Prompt: From the text about Wiggy's mukluks, list everything that the writer can always count on when heading to the local watering hole.

Quoted passage:
============

I've heard nothing but good things about Wiggy's Joe Reddington Mukluks, so decided to give them a try. I already have Wiggy's Antarctic Sleeping Bag with the flexible temperature range sleep system, and I also use Wiggy's SunWalkers pack boot liners and when the bottom drops out of the thermometer I wear Wiggy's Antarctic Parka. I have never been cold in Wiggy's gear. NEVER.
The Mukluks are designed as an overboot similar to the popular Neos overboot, but probably much warmer. They are worn over regular shoes which I see as an advantage - wear 'em when you need 'em and put them in the sled bag when you don't (but want them handy in case you actually do). It'll be a month or two before I actually need them, but once I do I'll try to remember to write a report on their performance.
I should note that I bought my Mukluks from Wiggy's Alaska rather than Wiggy himself. Mark suggested a modification that was recommended by Ray Reddington Jr. I know Ray, he used to live and mush dogs here in Two Rivers, so I figured it would be wise to listen. As a result I had the new mukluks resoled with Vibram to make them a bit less slippery on packed trails. I'll let you know how that works out once I've tested them.
OK, that pretty much covers the day so far. In a couple of hours I'll feed the team and do my kennel chores and then I think I'll mosey down to the Lodge for supper. I have plenty of food at the house, but supper at the lodge gives me a chance to catch up on all the local happenings that I've missed over the past two weeks. I can always count on a cold beer, a hot plate of food, and great company when I head to the local watering hole.
Just in case I forgot to mention it - it is GOOD to be home.

============

Extracted records:
Machine-learning estimates, not calculations

Within surrogate HSE06, Ga on the Zn site paired with a Ni interstitial in zincite (ZnO) (remark: shallow levels aren't counted) is found to have a +3/+2 charge-state transition energy above the VBM of 0.35 eV.
Within estimated HSE06, C on the O site paired with substitutional Mo on the Zr sublattice in monoclinic ZrO2 in P21/c (remark: shallow levels aren't counted) is found to have a transition level above valence band (-2/-3) of 5.18 eV.
A complex of substitutional Si on the La sublattice and interstitial Ni in hexagonal La2O3 was studied in surrogate HSE06 (remark: shallow levels aren't counted), where its ε(+1/-1) above the valence band maximum equals 4.53 eV.
Within estimated HSE06, a nearest-neighbor pair of an extra, interstitial Be atom and I replacing a N atom in w-AlN (remark: shallow levels aren't counted) is found to have a ε(+2/+1) − E_V of 4.34 eV.
A complex of N replacing a C atom and an O_C substitution in cubic diamond (C) was studied in surrogate HSE06 (remark: shallow levels aren't counted), where its transition level above valence band (0/-1) equals 3.42 eV.
A nearest-neighbor pair of Sn substituting for Ga and an As_Ga substitution in ZB GaAs was studied in ML-HSE06 (remark: shallow levels aren't counted), where its +2/+1 ionization level above the VBM equals 0.49 eV.
Within ML-predicted HSE06, one Li atom in place of a host Si atom as a nearest neighbour of a single H interstitial in beta-Si3N4 in P63/m (remark: shallow levels aren't counted) is found to have a ε(-2/-4) − E_V of 5.58 eV.
Within surrogate HSE06 hybrid DFT, Zr incorporated on the Cu sublattice next to vanadium at an interstitial site in cuprite (Cu2O) (remark: shallow levels aren't counted) is found to have a charge-state transition level (+1/+2) referenced to the VBM of 0.66 eV.
Substitutional Nb on the Hf sublattice next to a Li atom at an interstitial site in monoclinic HfO2 was studied in ML-HSE06 (remark: shallow levels aren't counted), where its location of ε(+2/+1) above the valence band edge equals 3.48 eV.
The nearest-neighbour configuration of Br at a site normally held by O and the Y_In substitutional defect in bixbyite In2O3 was studied in ML-predicted HSE06 (remark: shallow levels aren't counted), where its ε(+3/+1) above the valence band maximum equals 0.41 eV.
A single Bi atom replacing Si and the Sb-on-Si substitution side by side in 4H-SiC in P63mc was studied in ML-predicted HSE06 (remark: shallow levels aren't counted), where its position of the +2/0 level above the VBM equals 2.01 eV.
A pair made of a scandium dopant on a tin site and a vanadium interstitial defect in tetragonal rutile tin dioxide was studied in ML-predicted hybrid DFT (HSE06) (remark: shallow levels aren't counted), where its (1+/0) donor level above the valence band equals 2.78 eV.
Within surrogate HSE06, a complex of K in place of one Ga atom and an extra, interstitial O atom in β-Ga2O3 in C2/m (remark: shallow levels aren't counted) is found to have a ε(-2/-4) referenced to the valence band edge of 3.83 eV.
S on the Si sublattice adjacent to the Cr_i defect in Si-I was studied in ML-HSE06 (remark: shallow levels aren't counted), where its ε(+1/0) − E_V equals 0.97 eV.
Within ML-predicted HSE06, Ca on B's site next to Ga on As's site in zinc-blende BAs (remark: shallow levels aren't counted) is found to have a thermodynamic +1/0 level above the valence band of 0.41 eV.
The first-neighbour pair formed by substitutional Sn on the Si site and the Zr_Si substitutional defect in hafnon, HfSiO4 was studied in ML-estimated HSE06 (remark: shallow levels aren't counted), where its (+2/+1) level measured from the valence band maximum equals 0 eV.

============

Written response:
- A cold beer
- A hot plate of food
- Great company